When a property is leased employing a ground lease, two separate interests are created: the first is the *leasehold interest,* held by the tenant; the second is the *leased-fee* interest, held by the landowner/lessor. What is unique about properties subject to a ground lease is that the lease conveys to the first tenant not only the right to use and possess the property but also the right to develop it, subject to the terms of the ground lease.

Once the property is improved, the leasehold interest may be transferred to a new owner who acquires title to the improvements. The leased-fee owner may also transfer title to a successor-in -interest, but the title transfers *subject-to* the ground lease.

At expiry, virtually all modern ground leases provide that the improvements on the land revert to ownership by the landowner/lessor. During the term of the ground lease the landowner is said to hold an* estate in reversion, *which is the leasehold interest which awaits him/her at expiry.

During the term of the ground lease the landowner is free to trade, sell, exchange, or gift the leased-fee interest. He is also free to mortgage the leased-fee interest secured by a mortgage or trust deed recorded against the leased-fee interest only, and not by the leasehold interest.

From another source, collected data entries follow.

Machine-learning estimates, not calculations

[ML-estimated r²SCAN+rVV10] Pm-3n V3Si(100) on P63/mmc Ru(10-11): work of separation (WoS) = 5.72 J/m^2
[ML-estimated r²SCAN+rVV10] Pm-3m SmRh(111) on P-3m1 Ge2Sb2Te5(0001) (remark: this method failed a lab check: work of separation): work of separation (WoS) = 2.11 J/m^2
[ML-estimated r²SCAN+rVV10] CoAl(110) deposited on tetragonal zirconia-type ZrO₂(001) (remark: this method failed a lab check: a work of adhesion's change between two substrates): interfacial cleavage energy = 1.35 J/m^2
[ML-estimated r²SCAN+rVV10] C2/m Sr2Ru3O10(10-1) on Fm-3m MgSe(100) (remark: this method failed a lab check: work of separation): work of separation (WoS) = 1.06 J/m^2
[ML-estimated r²SCAN+rVV10] CuZn(110) on Ru-ended RuSi(111) (caesium chloride structure) (remark: this method has passed no lab check, and failed one on pairs that react): interfacial cleavage energy = 3.01 J/m^2
[ML-estimated r²SCAN+rVV10] B1 ThSe(100)/tetragonal Mo₃B₂(110) junction: work of separation (WoS) = 3.03 J/m^2
[ML-estimated r²SCAN+rVV10] cubic ErSb(100)/cubic RuAl(100) junction: work of separation (WoS) = 3.9 J/m^2
[ML-estimated r²SCAN+rVV10] P2/c YTaO4(010) on F-43m VFeSb(110): work of separation (WoS) = 1.02 J/m^2
[ML-estimated r²SCAN+rVV10] orthorhombic Cu₂SnTe₃(121)/cubic PbSe(110) junction (remark: this method failed a lab check: work of separation): work of separation (WoS) = 0.54 J/m^2
[ML-estimated r²SCAN+rVV10] cubic Laves phase NdMg₂(111)/MgCu2-type YPt₂(111) junction: work of separation (WoS) = 3.1 J/m^2
[ML-estimated r²SCAN+rVV10] CaCu5-type ThIr₅(11-21)/rhombohedral Ni₃C(01-12) junction: work of separation (WoS) = 4.6 J/m^2
[ML-estimated r²SCAN+rVV10] rhombohedral ZnTiO₃(0001)/fluorite-type RaF₂(111) junction: work of separation (WoS) = 1.51 J/m^2
[ML-estimated r²SCAN+rVV10] orthorhombic GaO₂H(100)/trigonal SrMg₂N₂(10-11) junction: work of separation (WoS) = 1.31 J/m^2
[ML-estimated r²SCAN+rVV10] H-phase Ti₂AlN(0001)/cubic SrS(100) junction (remark: this method failed a lab check: work of separation): work of separation (WoS) = 1.28 J/m^2
[ML-estimated r²SCAN+rVV10] hexagonal HfB₂(0001)/tetragonal Ni₂B(110) junction: work of separation (WoS) = 5.31 J/m^2
[ML-estimated r²SCAN+rVV10] cubic TbHg(110)/monoclinic Y₂MoO₆(100) junction (remark: this method failed a lab check: work of separation): work of separation (WoS) = 2.16 J/m^2
[ML-estimated r²SCAN+rVV10] cubic La(111)/cubic ZnSe(110) junction (remark: this method failed a lab check: work of separation): work of separation (WoS) = 1.76 J/m^2
[ML-estimated r²SCAN+rVV10] MgCu2-type YPt₂(110)/antifluorite Na₂O(110) junction (remark: this method failed a lab check: work of separation): work of separation (WoS) = 1.96 J/m^2
[ML-estimated r²SCAN+rVV10] hexagonal Co(10-10)/rhombohedral Ba₂NF(10-14) junction (remark: this method failed a lab check: work of separation): work of separation (WoS) = 2.07 J/m^2
[ML-estimated r²SCAN+rVV10] Im-3m Nb(111) on Pm-3m TiIr3(110): work of separation (WoS) = 6.29 J/m^2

Surrogate-model predictions

Q: What does ML-r²SCAN+rVV10 give for HfO2 (010) (Pbca)/PbSe (111)?
A: The work of separation is 0.54 J/m².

These calculated values have been blurred a little, so none is exact.

For the metastable (2−/−) charge transition level above the VBM of P on Si's site next to a vacancy of Si in ZrSiO4 (I41/amd) (remark: P_Si–v_Si can rearrange into a lower defect), approximate r2SCAN yields about 1.83 eV.
Entry for a pair made of a vacancy on the Ge sublattice and substitutional Si on the Ge site (VGe–SiGe) in alpha-quartz GeO2 (remark: Si_Ge–v_Ge(-4) may not be converged; Si_Ge–v_Ge can rearrange into a lower defect): approximate r2SCAN metastable (4−/3−) charge transition level above the VBM = 2.6 eV.
[approximate r2SCAN] The metastable (0/+) charge transition level above the VBM for a pair made of substitutional La on the Zr site and substitutional La on the Zr site (LaZr–LaZr) in baddeleyite (ZrO2) (remark: the host may rearrange around La_Zr–La_Zr(0)) is -0.6 eV.
If you need the metastable (+/2+) charge transition level above the VBM for a pair made of substitutional Ga on the Sn site and substitutional Ga on the Sn site (GaSn–GaSn) in alpha-SnO (P4/nmm, no. 129), approximate HSE06 gives about 0.2 eV.
System: Sn on In's site next to a vacancy of In in bixbyite In2O3 (Ia-3); functional: approximate r2SCAN; metastable (2−/−) charge transition level above the VBM: about 0.9 eV.
Here the metastable (+/2+) charge transition level above the VBM for a pair made of substitutional Si on the Sc site and substitutional F on the O site (SiSc–FO) in cubic Sc2O3 (Ia-3, no. 206) is given by approximate r2SCAN as 4.0 eV.
System: a pair made of substitutional Sr on the Hf site and substitutional Sc on the Hf site (SrHf–ScHf) in HfZrO4 (Pc, no. 7, chemically ordered alloy); functional: approximate HSE06; metastable (3−/2−) charge transition level above the VBM: about 0.8 eV.
At the approximate HSE06 level, the metastable (4+/5+) charge transition level above the VBM for a pair made of a vacancy on the O sublattice and substitutional C on the O site (VO–CO) in polar orthorhombic HfO2 (Pca2_1, no. 29) (remark: C_O–v_O(+4) may not be converged) is about 2.26 eV.
For a pair made of substitutional Si on the Al site and substitutional Hf on the Al site (SiAl–HfAl) in theta-Al2O3, the approximate r2SCAN metastable (+/2+) charge transition level above the VBM is about 4.6 eV.
Next is a pair made of substitutional Ta on the Hf site and substitutional C on the O site (TaHf–CO) in o-HfO2 (Pca2_1, no. 29) (remark: some electrons of C_O–Ta_Hf(-5) may be the host's own; C_O–Ta_Hf(-5) may not be converged), where approximate PBE0 puts the metastable (5−/4−) charge transition level above the VBM at about 6.0 eV.
In the case of a pair made of substitutional Sn on the Zn site and substitutional Si on the Zn site (SnZn–SiZn) in zincite (ZnO), the metastable (2+/3+) charge transition level above the VBM from approximate r2SCAN is 0.33 eV.
The approximate r2SCAN metastable (2−/−) charge transition level above the VBM for a pair made of substitutional La on the Hf site and substitutional Ba on the Hf site (LaHf–BaHf) in m-HfO2 (remark: the host may rearrange around Ba_Hf–La_Hf(-1)) is 0.95 eV.
Here the metastable (4−/3−) charge transition level above the VBM for a pair made of substitutional Ge on the Zr site and substitutional Ca on the Zr site (GeZr–CaZr) in monoclinic ZrO2 (P2_1/c, no. 14) is given by approximate r2SCAN as about 2.7 eV.
Evaluating the metastable (2−/−) charge transition level above the VBM for a pair made of interstitial H and substitutional Mg on the B site (H_i–Mg_B) in hexagonal BN with approximate HSE06 gives 5.05 eV.
For the metastable (+/2+) charge transition level above the VBM for C on O's site next to F on O's site in α-quartz SiO2 (P3221) (remark: C_O–F_O(+1) has rearranged away from the named sites), the approximate r2SCAN value is -0.55 eV.

Estimated by a model fitted to DFT

ML-predicted r2SCAN+rVV10 predicts that Nb (111) on a WSi₂ (110) substrate has a work of interfacial separation of 4.6 J m-2.
ML-predicted r2SCAN+rVV10 predicts that P6222 NbSi2(10-11) on P63/mmc Ru(0001) has a work of interfacial separation of 4.76 J m-2.
ML-predicted r2SCAN+rVV10 gives Mo₃B₂ (100) on a ScAlN₂ (100) [wurtzite (11-20)] substrate (remark: this method failed a lab check: work of separation) a work of interfacial separation of 2.85 J m-2.
ML-predicted r2SCAN+rVV10 predicts that ZnSe (100) on a LiF (100) substrate has a work of interfacial separation of 0.37 J m-2.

Rough figures, taken from calculations and perturbed at random

approximate DFT (r2SCAN) gives vacancy-mediated vanadium diffusion on the copper sublattice in copper a ΔE$_m$ for 3D migration of 0.48 eV.

approximate hybrid DFT (HSE06) gives Pt migration by the interstitial mechanism in InP (F-43m) (zinc-blende, charge 0) a ΔE$_m$ for 3D migration of 0.85 eV.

The value of the leased-fee interest is the present value of the rent payments to be paid in the future, together with the present value of the appreciated value of the land at the time of expiry. While it is inappropriate to capitalize rent flowing from a leasehold interest, it is doubly inappropriate to capitalize the rent from a leased-fee interest because it ignores the reversion value of the land. The simplest method of arriving at the value of the interest is to use a spreadsheet to discount both the rent stream and the appreciated value of the land.

On the spreadsheet, construct a vertical column listing by year the scheduled rents and the appropriate increases. Most, but not all, ground leases will specify scheduled increases during the prime term of the lease. Initially, do not include option years since these years are under the control of the tenant who has the right, but not the obligation, to extend the lease and should carry a higher discount rate.

In a parallel column enter the present value of the underlying land. Increase this value at the rate of 3.0% per year, an historical inflation rate, extending the land values for the prime term of the lease.

At the bottom of the vertical rent column enter the following financial (Excel) function:

**= NPV(discount rate, Value(2)….Value (n) + Value (1))**. This function is chosen rather than the “=PV ( )” financial function because the NPV function discounts changing Values whereas the PV function is limited to one Value. (The NPV function in Excel delivers the Present Value and not the Net Present Value. It also assumes that all values occur the end of the period.)

**Value (1)** is excluded from the discounting function since the first lease payment occurs at the beginning of the period and should not be discounted. Its full value, however, is added later to the resultant NPV.

The same function can be used to discount the land values, except that the Values should not exclude the first year’s value:

**=NPV(discount rate, Value (1)…Value(n))
**

The discount rate is the desired yield from the cash flows and, with respect to the rents, is a function of the financial strength of the tenant. It is prudent not to enter into a ground lease with a developer who lacks a strong financial record and a strong performance history.

The discount rate for the land can afford to be less than that from the rents

*if*the ground lease is unsubordinated to a loan on the improvements. In the event of default on the leasehold loan, a lender will invariably step-up to foreclose on the mortgage leaving the lender as the tenant.

If the property is in a desirable location the 3.0% rate used to inflate the land value should be considered a minimum. If the land cannot be expected to appreciate at this rate the value of the location should be reexamined since the value of the land at expiry of a long ground lease will be the greater source of the investor’s total return.

The full value of the leased-fee interest is the sum of the NPVs from rent and the NPV of the appreciated value of the land.

**NOTE:** The same formula can be used to estimate the Present Value of the rents under a leasehold interest. But the discount rate should be much higher since the ground tenant has no share in the appreciated value of the underlying land.